You can mitigate this using the hashed balancing algorithm or a similar client-based option. This guarantees that connections from the same IP address terminate at a particular server. Most load balancers also offer an explicit sticky sessions option that looks for a nominated header or cookie in an HTTP request. This value can be used to consistently direct requests to the same server after the client’s initial connection.
Load balancers can create complexity around SSL too. Many organizations configure SSL to terminate at the load balancer. Connections between the load balancer and your backend servers are made over regular HTTP. This usually results in a simpler set up experience with reduced maintenance demands.
Using HTTP-only connections in the forward direction isn’t always acceptable for security-critical workloads. Load balancers capable of performing SSL passthrough can deliver traffic straight to your backend servers, without decrypting the data first. However this restricts the routing functionality you can use: as the load balancer can’t decrypt incoming requests, you won’t be able to perform matching based on attributes like headers and cookies.
Layer 4 and Layer 7 Load Balancers
Load balancing is often discussed in the context of Layer 4 (L4) and Layer 7 (L7) networking. These terms describes the point at which the load balancer routes traffic within the lifecycle of a network request.
A Layer 4 resource operates at the network transport level. These load balancers make routing decisions based on characteristics of the request’s transport, such as the TCP or UDP port that was used. Request-specific data isn’t considered.
A Layer 7 load balancer is located adjacent to the application layer. These load balancers can access complex data within the request and use it to inform workload-specific routing rules. This is where load balancing that accounts for a session ID in a HTTP header or cookie can take place.
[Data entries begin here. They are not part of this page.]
One N vacancy (N31Zr24, charge +2, atomic moments summing to 0.5 μB), loosely relaxed in r2SCAN:
55
Lattice="-6.7766 -6.7766 0 -6.7766 0 -6.7766 0 -6.7766 -6.7766" pbc="T T T"
N -8.907 -8.006 -12.331
Zr -9.307 -10.162 -11.851
N -11.438 -11.446 -11.451
Zr -6.773 -5.019 -10.928
N -6.317 -7.165 -10.771
N -7.224 -9.707 -10.614
Zr -11.847 -9.3 -10.157
Zr -8.469 -7.603 -10.193
N -9.724 -9.729 -9.732
N -10.61 -7.223 -9.719
N -3.831 -7.243 -9.671
Zr -10.164 -11.85 -9.319
N -8.007 -12.324 -8.91
N -8.012 -5.532 -8.909
N -5.534 -4.631 -8.937
Zr -7.613 -10.18 -8.464
Zr -5.93 -6.79 -8.474
Zr -7.624 -3.379 -8.472
N -12.329 -8.918 -8.008
N -5.531 -8.91 -8.021
N -8.026 -8.024 -8.028
Zr -10.193 -8.453 -7.593
Zr -3.382 -8.469 -7.624
N -9.709 -10.604 -7.224
N -10.783 -6.318 -7.169
N -3.834 -6.299 -7.224
N -9.675 -3.829 -7.244
Zr -5.027 -10.948 -6.794
Zr -1.779 -5.953 -6.778
Zr -8.469 -5.94 -6.786
Zr -5.064 -4.245 -6.789
N -7.159 -10.761 -6.337
N -6.34 -6.334 -6.342
N -7.224 -3.827 -6.311
Zr -6.779 -1.769 -5.96
Zr -6.779 -8.482 -5.94
N -4.629 -8.919 -5.536
N -8.909 -8.009 -5.539
N -4.62 -2.127 -5.534
Zr -4.25 -6.781 -5.065
Zr -2.538 -3.396 -5.074
Zr -10.932 -6.782 -5.022
N -8.924 -5.533 -4.629
N -2.127 -5.527 -4.627
N -4.627 -4.628 -4.638
Zr -6.785 -5.052 -4.241
N -7.235 -9.668 -3.849
N -6.305 -7.211 -3.835
Zr -8.475 -7.626 -3.389
Zr -5.075 -2.547 -3.395
N -2.929 -2.935 -2.937
Zr -3.396 -5.078 -2.557
N -5.53 -4.631 -2.148
Zr -5.955 -6.773 -1.774
N -1.213 -1.215 -1.218

One N vacancy (N31Zr24, charge -2, atomic moments summing to 0.7 μB), loosely relaxed in r2SCAN:
55
Lattice="-6.7766 -6.7766 0 -6.7766 0 -6.7766 0 -6.7766 -6.7766" pbc="T T T"
N -8.93 -8.045 -12.324
Zr -9.303 -10.17 -11.816
N -11.364 -11.406 -11.423
Zr -6.78 -5.083 -11.015
N -6.3 -7.19 -10.76
N -7.264 -9.699 -10.562
Zr -11.9 -9.3 -10.18
Zr -8.427 -7.664 -10.164
N -9.777 -9.705 -9.742
N -10.581 -7.235 -9.73
N -3.836 -7.241 -9.665
Zr -10.141 -11.829 -9.29
N -5.544 -4.627 -8.955
N -8.024 -12.371 -8.934
N -8.011 -5.535 -8.944
Zr -5.92 -6.778 -8.485
Zr -7.636 -3.38 -8.474
Zr -7.524 -10.266 -8.293
N -12.303 -8.938 -8.016
N -5.56 -8.924 -7.998
N -8.008 -7.998 -8.045
Zr -10.16 -8.47 -7.656
Zr -3.387 -8.472 -7.656
N -3.91 -6.281 -7.255
N -9.589 -3.872 -7.255
N -9.597 -10.596 -7.205
N -10.746 -6.329 -7.18
Zr -4.96 -10.878 -6.783
Zr -1.777 -6.089 -6.762
Zr -8.474 -5.902 -6.805
Zr -5.074 -4.253 -6.814
N -6.793 -11.786 -6.505
N -6.345 -6.321 -6.358
N -7.188 -3.864 -6.294
Zr -6.779 -8.39 -5.987
Zr -6.762 -1.776 -5.949
N -4.634 -8.903 -5.561
N -8.938 -8.007 -5.544
N -4.623 -2.148 -5.522
Zr -4.25 -6.778 -5.064
Zr -2.636 -3.351 -5.063
Zr -10.901 -6.795 -5.028
N -8.899 -5.544 -4.62
N -2.183 -5.533 -4.634
N -4.643 -4.624 -4.637
Zr -6.776 -5.058 -4.18
N -7.257 -9.746 -3.974
N -6.299 -7.208 -3.805
Zr -8.435 -7.606 -3.403
Zr -5.087 -2.549 -3.384
N -2.926 -2.925 -2.907
Zr -3.39 -5.104 -2.571
N -5.496 -4.591 -2.177
Zr -5.974 -6.71 -1.583
N -1.217 -1.262 -1.221

One Zr vacancy (N32Zr23, charge -4), loosely relaxed in r2SCAN:
55
Lattice="-6.7766 -6.7766 0 -6.7766 0 -6.7766 0 -6.7766 -6.7766" pbc="T T T"
N -13.206 -13.097 -13.188
N -8.871 -8.029 -12.324
Zr -9.268 -10.137 -11.867
N -11.372 -11.291 -11.383
Zr -6.638 -5.147 -11.051
N -7.168 -9.695 -10.584
N -6.427 -7.232 -10.533
Zr -11.845 -9.309 -10.183
Zr -8.509 -7.651 -10.153
N -10.623 -7.219 -9.77
N -9.695 -9.714 -9.741
N -3.873 -7.245 -9.609
Zr -10.236 -11.905 -9.487
N -8.069 -12.277 -8.934
N -5.523 -4.655 -8.91
N -8.068 -5.518 -8.836
Zr -7.629 -10.164 -8.469
Zr -7.629 -3.387 -8.47
Zr -5.991 -6.76 -8.442
N -12.299 -8.895 -8.029
N -5.543 -8.889 -8.023
N -8.068 -8.051 -8.009
Zr -3.417 -8.45 -7.598
Zr -10.236 -8.416 -7.452
N -10.652 -6.304 -7.334
N -9.698 -10.611 -7.2
N -3.848 -6.33 -7.174
N -9.73 -3.822 -7.2
Zr -1.736 -5.899 -6.79
Zr -5.072 -4.242 -6.758
Zr -5.022 -11.199 -6.738
Zr -8.615 -5.968 -6.703
N -7.17 -10.635 -6.355
N -6.373 -6.322 -6.333
N -7.181 -3.765 -6.334
Zr -6.749 -8.505 -5.963
Zr -6.639 -1.629 -5.889
N -4.595 -2.259 -5.56
N -4.623 -8.862 -5.522
N -8.818 -8.102 -5.545
Zr -4.25 -6.774 -5.084
Zr -2.49 -3.413 -5.072
N -2.094 -5.52 -4.618
N -8.817 -5.449 -4.62
N -4.622 -4.687 -4.643
Zr -6.746 -5.048 -4.203
N -7.177 -9.788 -3.828
N -6.371 -7.232 -3.834
Zr -8.612 -7.584 -3.463
Zr -5.019 -2.35 -3.426
N -2.952 -2.95 -2.964
Zr -3.415 -5.098 -2.568
N -5.542 -4.662 -2.142
Zr -5.991 -6.79 -1.728
N -1.292 -1.256 -1.329

One interstitial Zr atom (N32Zr25, charge +4), loosely relaxed in r2SCAN:
57
Lattice="-6.7766 -6.7766 0 -6.7766 0 -6.7766 0 -6.7766 -6.7766" pbc="T T T"
N -13.081 -13.089 -13.096
N -8.849 -7.981 -12.122
Zr -9.366 -10.278 -12.02
N -11.322 -11.391 -11.468
Zr -6.544 -4.817 -11.076
N -7.063 -9.938 -10.615
N -6.451 -7.232 -10.571
Zr -8.502 -6.484 -10.446
Zr -11.846 -9.208 -10.147
Zr -8.372 -8.684 -9.993
N -9.875 -9.891 -9.768
N -10.432 -7.145 -9.787
N -3.871 -7.221 -9.736
Zr -10.202 -11.909 -9.296
N -8.01 -12.335 -8.911
N -5.528 -4.611 -8.939
N -8.064 -5.343 -8.834
Zr -5.965 -6.766 -8.51
Zr -7.609 -3.309 -8.448
Zr -7.468 -10.368 -8.219
N -12.273 -8.866 -8.032
N -5.528 -8.898 -8.038
N -8.008 -8.075 -8.035
Zr -3.447 -8.426 -7.674
Zr -10.172 -8.432 -7.597
N -9.747 -3.784 -7.274
N -9.71 -10.576 -7.218
N -10.602 -6.294 -7.242
N -3.833 -6.316 -7.217
Zr -5.017 -10.995 -6.752
Zr -1.713 -5.976 -6.822
Zr -8.448 -5.934 -6.796
Zr -5.077 -4.22 -6.782
N -7.08 -10.58 -6.267
N -6.327 -6.318 -6.341
N -7.24 -3.8 -6.342
Zr -6.749 -8.425 -5.926
Zr -6.773 -1.641 -5.936
N -4.612 -8.889 -5.557
N -8.908 -7.947 -5.566
N -4.633 -2.096 -5.534
Zr -10.965 -6.776 -5.11
Zr -4.319 -6.777 -5.119
Zr -2.621 -3.217 -5.122
N -2.026 -5.155 -4.91
N -8.898 -5.531 -4.655
N -4.625 -4.628 -4.621
Zr -6.752 -5.16 -4.273
N -7.195 -9.627 -3.834
N -6.261 -7.226 -3.813
Zr -8.452 -7.601 -3.371
Zr -5.088 -2.477 -3.407
N -2.951 -2.88 -2.941
Zr -3.566 -4.9 -2.428
N -5.569 -4.623 -2.049
Zr -5.947 -6.765 -1.638
N -1.265 -1.203 -1.19

One interstitial Zr atom (N32Zr25, charge +3, atomic moments summing to 0.8 μB), loosely relaxed in r2SCAN:
57
Lattice="-6.7766 -6.7766 0 -6.7766 0 -6.7766 0 -6.7766 -6.7766" pbc="T T T"
N -13.097 -13.091 -13.095
N -8.862 -8.006 -12.16
Zr -9.397 -10.253 -12.02
N -11.355 -11.4 -11.484
Zr -6.559 -4.812 -11.083
N -7.042 -9.906 -10.593
N -6.426 -7.241 -10.577
Zr -8.47 -6.545 -10.481
Zr -11.878 -9.189 -10.153
N -9.967 -9.906 -9.851
Zr -8.438 -8.72 -9.908
N -10.417 -7.159 -9.782
N -3.858 -7.209 -9.733
Zr -10.182 -11.886 -9.289
N -8.004 -12.318 -8.912
N -8.061 -5.366 -8.851
N -5.534 -4.62 -8.927
Zr -5.953 -6.761 -8.509
Zr -7.617 -3.316 -8.447
Zr -7.353 -10.355 -8.253
N -12.274 -8.862 -8.025
N -5.496 -8.915 -8.043
N -7.97 -8.099 -7.974
Zr -3.426 -8.419 -7.666
Zr -10.19 -8.431 -7.56
N -9.74 -3.79 -7.281
N -9.723 -10.568 -7.231
N -10.601 -6.296 -7.228
N -3.83 -6.314 -7.215
Zr -5.019 -11.002 -6.765
Zr -8.444 -5.929 -6.787
Zr -1.708 -5.941 -6.822
Zr -5.081 -4.217 -6.786
N -6.325 -6.313 -6.345
N -7.238 -3.795 -6.34
N -7.111 -10.576 -6.229
Zr -6.769 -8.437 -5.933
Zr -6.793 -1.656 -5.914
N -4.624 -8.881 -5.564
N -8.911 -7.934 -5.555
N -4.62 -2.088 -5.54
Zr -10.973 -6.762 -5.101
Zr -4.318 -6.764 -5.123
Zr -2.601 -3.225 -5.128
N -2.084 -5.181 -4.894
N -8.899 -5.513 -4.657
N -4.632 -4.619 -4.632
Zr -6.756 -5.132 -4.262
N -7.211 -9.619 -3.824
N -6.262 -7.206 -3.811
Zr -8.447 -7.596 -3.373
Zr -5.068 -2.477 -3.416
N -2.938 -2.883 -2.942
Zr -3.53 -4.917 -2.442
N -5.528 -4.655 -2.07
Zr -5.952 -6.763 -1.636
N -1.259 -1.202 -1.208

N in place of one Zr atom (N33Zr23, charge +1), loosely relaxed in r2SCAN:
56
Lattice="-6.7766 -6.7766 0 -6.7766 0 -6.7766 0 -6.7766 -6.7766" pbc="T T T"
N -13.202 -13.1 -13.193
N -8.904 -8.044 -12.348
Zr -9.246 -10.08 -11.895
N -11.212 -11.734 -11.476
N -10.339 -12.691 -11.161
Zr -6.793 -5.187 -11.046
N -7.253 -9.755 -10.604
N -6.433 -7.257 -10.545
N -3.753 -6.844 -10.252
Zr -11.865 -9.215 -10.112
Zr -8.541 -7.68 -10.124
N -9.741 -9.748 -9.755
N -10.664 -7.228 -9.815
Zr -10.175 -11.696 -9.075
N -8.041 -12.305 -8.972
N -8.055 -5.521 -8.933
N -5.536 -4.604 -8.928
Zr -7.6 -10.168 -8.456
Zr -7.621 -3.395 -8.466
Zr -6.016 -6.758 -8.448
N -5.485 -8.821 -8.102
N -12.346 -8.887 -7.958
N -8.071 -8.045 -8.006
Zr -3.401 -8.585 -7.574
Zr -10.255 -8.415 -7.362
N -10.662 -6.301 -7.403
N -3.87 -6.415 -7.335
N -9.723 -10.666 -7.2
N -9.701 -3.882 -7.217
Zr -8.568 -5.954 -6.87
Zr -5.036 -11.214 -6.818
Zr -1.721 -5.985 -6.792
Zr -5.153 -4.23 -6.729
N -7.145 -10.656 -6.353
N -6.37 -6.328 -6.319
N -7.248 -3.846 -6.27
Zr -6.755 -8.534 -5.953
Zr -6.65 -1.599 -5.898
N -8.825 -8.156 -5.551
N -4.611 -9.035 -5.488
N -4.615 -2.286 -5.543
Zr -4.28 -6.8 -5.129
Zr -2.541 -3.404 -5.075
N -9.028 -5.609 -4.711
N -2.14 -5.561 -4.654
N -4.678 -4.714 -4.616
Zr -6.776 -5.091 -4.244
N -6.359 -7.259 -3.87
N -7.182 -9.785 -3.816
Zr -5.122 -2.504 -3.457
Zr -8.446 -7.682 -3.436
N -3.02 -2.841 -2.95
Zr -3.43 -5.103 -2.619
N -5.555 -4.623 -2.149
Zr -5.985 -6.782 -1.712
N -1.317 -1.27 -1.323

N in place of one Zr atom (N33Zr23, charge -1), loosely relaxed in r2SCAN:
56
Lattice="-6.7766 -6.7766 0 -6.7766 0 -6.7766 0 -6.7766 -6.7766" pbc="T T T"
N -13.194 -13.089 -13.191
N -8.894 -8.017 -12.334
Zr -9.253 -10.132 -11.873
N -11.381 -11.229 -11.346
Zr -6.703 -5.133 -11.025
N -7.239 -9.732 -10.611
N -6.44 -7.237 -10.531
Zr -11.866 -9.266 -10.198
Zr -8.526 -7.664 -10.145
N -3.93 -7.155 -10.132
N -10.642 -7.205 -9.801
N -9.694 -9.7 -9.713
Zr -10.174 -11.721 -9.387
N -8.053 -12.314 -8.966
N -8.076 -5.518 -8.864
N -5.546 -4.652 -8.924
Zr -7.626 -10.187 -8.442
Zr -6.094 -6.735 -8.411
Zr -7.624 -3.399 -8.44
N -5.506 -8.806 -8.111
N -12.313 -8.892 -8.012
N -8.057 -8.046 -7.994
Zr -3.429 -8.557 -7.549
Zr -10.234 -8.44 -7.444
N -3.875 -6.399 -7.371
N -10.678 -6.31 -7.384
N -9.704 -10.662 -7.243
N -9.717 -3.887 -7.179
Zr -1.747 -5.964 -6.825
Zr -5.098 -4.239 -6.779
Zr -5.014 -11.272 -6.687
Zr -8.616 -5.966 -6.725
N -7.156 -10.633 -6.366
N -6.373 -6.299 -6.31
N -7.193 -3.762 -6.328
Zr -6.732 -8.523 -5.999
Zr -6.635 -1.61 -5.886
N -4.617 -8.86 -5.564
N -8.829 -8.116 -5.565
N -4.595 -2.29 -5.558
Zr -4.235 -6.762 -5.115
Zr -2.54 -3.42 -5.076
N -8.828 -5.455 -4.641
N -2.12 -5.532 -4.645
N -4.627 -4.669 -4.646
N -10.584 -6.792 -4.461
Zr -6.766 -5.062 -4.239
N -6.329 -7.251 -3.861
N -7.222 -9.723 -3.822
Zr -8.354 -7.656 -3.473
Zr -5.143 -2.57 -3.417
N -3.006 -2.871 -2.931
Zr -3.408 -5.09 -2.573
N -5.555 -4.608 -2.179
Zr -5.938 -6.765 -1.709
N -1.33 -1.259 -1.33

N in place of one Zr atom (N33Zr23, charge -3), loosely relaxed in r2SCAN:
56
Lattice="-6.7766 -6.7766 0 -6.7766 0 -6.7766 0 -6.7766 -6.7766" pbc="T T T"
N -13.245 -13.068 -13.198
N -8.912 -8.004 -12.312
Zr -9.324 -10.144 -11.846
N -11.35 -11.275 -11.382
Zr -6.609 -5.154 -11.051
N -7.125 -9.65 -10.613
N -6.465 -7.168 -10.452
Zr -11.866 -9.304 -10.177
Zr -8.502 -7.607 -10.163
N -9.688 -9.675 -9.719
N -10.625 -7.208 -9.73
Zr -10.222 -11.91 -9.502
N -3.839 -7.229 -9.527
N -8.051 -12.265 -8.949
N -5.527 -4.659 -8.943
N -8.098 -5.5 -8.798
Zr -7.601 -10.158 -8.485
Zr -7.633 -3.406 -8.47
Zr -6.015 -6.73 -8.419
N -12.274 -8.905 -8.021
N -5.534 -8.864 -8.01
N -8.042 -8.033 -8.034
Zr -10.159 -8.43 -7.638
Zr -3.398 -8.418 -7.549
N -10.657 -6.324 -7.311
N -9.655 -10.607 -7.235
N -9.75 -3.818 -7.188
N -3.856 -6.302 -7.132
Zr -1.738 -5.845 -6.809
Zr -5.035 -4.297 -6.82
Zr -5.03 -11.209 -6.74
Zr -8.635 -5.964 -6.678
N -7.166 -10.606 -6.359
N -7.175 -3.784 -6.354
N -6.372 -6.306 -6.314
Zr -6.738 -8.473 -5.951
Zr -6.838 -1.646 -5.967
N -4.344 -2.501 -5.606
N -4.611 -8.844 -5.508
N -8.797 -8.087 -5.534
N -4.818 -1.347 -5.317
Zr -4.262 -6.759 -5.051
Zr -2.377 -3.425 -5.054
N -4.628 -4.643 -4.664
N -2.079 -5.525 -4.592
N -8.825 -5.429 -4.603
Zr -6.747 -5.012 -4.214
N -7.171 -9.785 -3.832
N -6.356 -7.219 -3.828
Zr -8.586 -7.579 -3.444
Zr -5 -2.271 -3.303
N -2.921 -2.931 -2.956
Zr -3.413 -5.058 -2.555
N -5.534 -4.64 -2.131
Zr -5.966 -6.788 -1.709
N -1.273 -1.254 -1.286

N in place of one Zr atom (N33Zr23, charge -5), loosely relaxed in r2SCAN:
56
Lattice="-6.7766 -6.7766 0 -6.7766 0 -6.7766 0 -6.7766 -6.7766" pbc="T T T"
N -13.211 -13.097 -13.221
N -8.849 -8.028 -12.338
Zr -9.259 -10.108 -11.914
N -11.423 -11.246 -11.441
Zr -6.679 -5.128 -11.083
N -7.147 -9.669 -10.619
N -6.444 -7.191 -10.54
Zr -11.84 -9.302 -10.205
Zr -8.511 -7.641 -10.183
N -9.706 -9.734 -9.778
N -10.614 -7.217 -9.772
Zr -10.273 -11.949 -9.732
N -4.023 -7.222 -9.295
N -8.121 -12.306 -9.012
N -5.526 -4.666 -8.966
N -8.095 -5.503 -8.861
Zr -7.638 -10.172 -8.521
Zr -7.626 -3.385 -8.483
Zr -6.067 -6.751 -8.423
N -12.293 -8.893 -8.074
N -8.067 -8.052 -8.063
N -5.599 -8.957 -7.992
Zr -3.44 -8.478 -7.556
Zr -10.231 -8.436 -7.489
N -10.661 -6.306 -7.356
N -9.678 -10.608 -7.21
N -9.739 -3.835 -7.223
N -3.833 -6.352 -7.07
Zr -5.053 -11.19 -6.793
Zr -1.754 -5.887 -6.829
Zr -5.027 -4.272 -6.818
Zr -8.627 -5.952 -6.733
N -7.198 -10.658 -6.37
N -7.147 -3.753 -6.408
N -6.394 -6.306 -6.345
Zr -6.745 -8.52 -6.013
Zr -6.662 -1.646 -5.972
N -4.603 -2.318 -5.662
N -8.779 -8.119 -5.609
N -4.62 -8.848 -5.536
Zr -4.283 -6.767 -5.066
Zr -2.501 -3.402 -5.113
N -8.755 -5.337 -4.736
N -4.62 -4.677 -4.66
N -2.099 -5.512 -4.631
Zr -6.727 -5.017 -4.237
N -6.361 -7.229 -3.869
N -3.762 -0.375 -3.901
N -7.198 -9.763 -3.847
Zr -8.538 -7.639 -3.463
Zr -4.983 -2.173 -3.518
N -2.97 -2.896 -2.974
Zr -3.439 -5.055 -2.596
N -5.575 -4.709 -2.155
Zr -5.992 -6.793 -1.753
N -1.28 -1.274 -1.299

N in place of one Zr atom (N33Zr23, charge -2, atomic moments summing to 0.7 μB), loosely relaxed in r2SCAN:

Layer 7 load balancing is powerful but relatively resource intensive. It needs to parse and inspect the content of each request before it can be passed to a backend. The packet-based nature of Layer 4 load balancers provides less control but has a correspondingly reduced impact on throughput. Layer 4 doesn’t decrypt traffic either so a load balancer compromise at this stage won’t expose request data.
Conclusion
Load balancers let you route incoming traffic between your servers. They’re a critical component of highly available networking architectures that let you transparently run multiple backend instances. This increases service capacity and avoids a total outage if one server goes offline.
Most load balancer implementations give you the choice of several different algorithms, including both static and dynamic options. Many applications are well served by simple choices such as “fewest connections” or “round robin” but more complex options are useful in specific situations.
It’s good practice to run every production application behind a load balancer. It gives you flexibility to scale on-demand and react to unhealthy servers. Load balancing is usually easy to set up within your hosting stack or cloud provider’s networking infrastructure.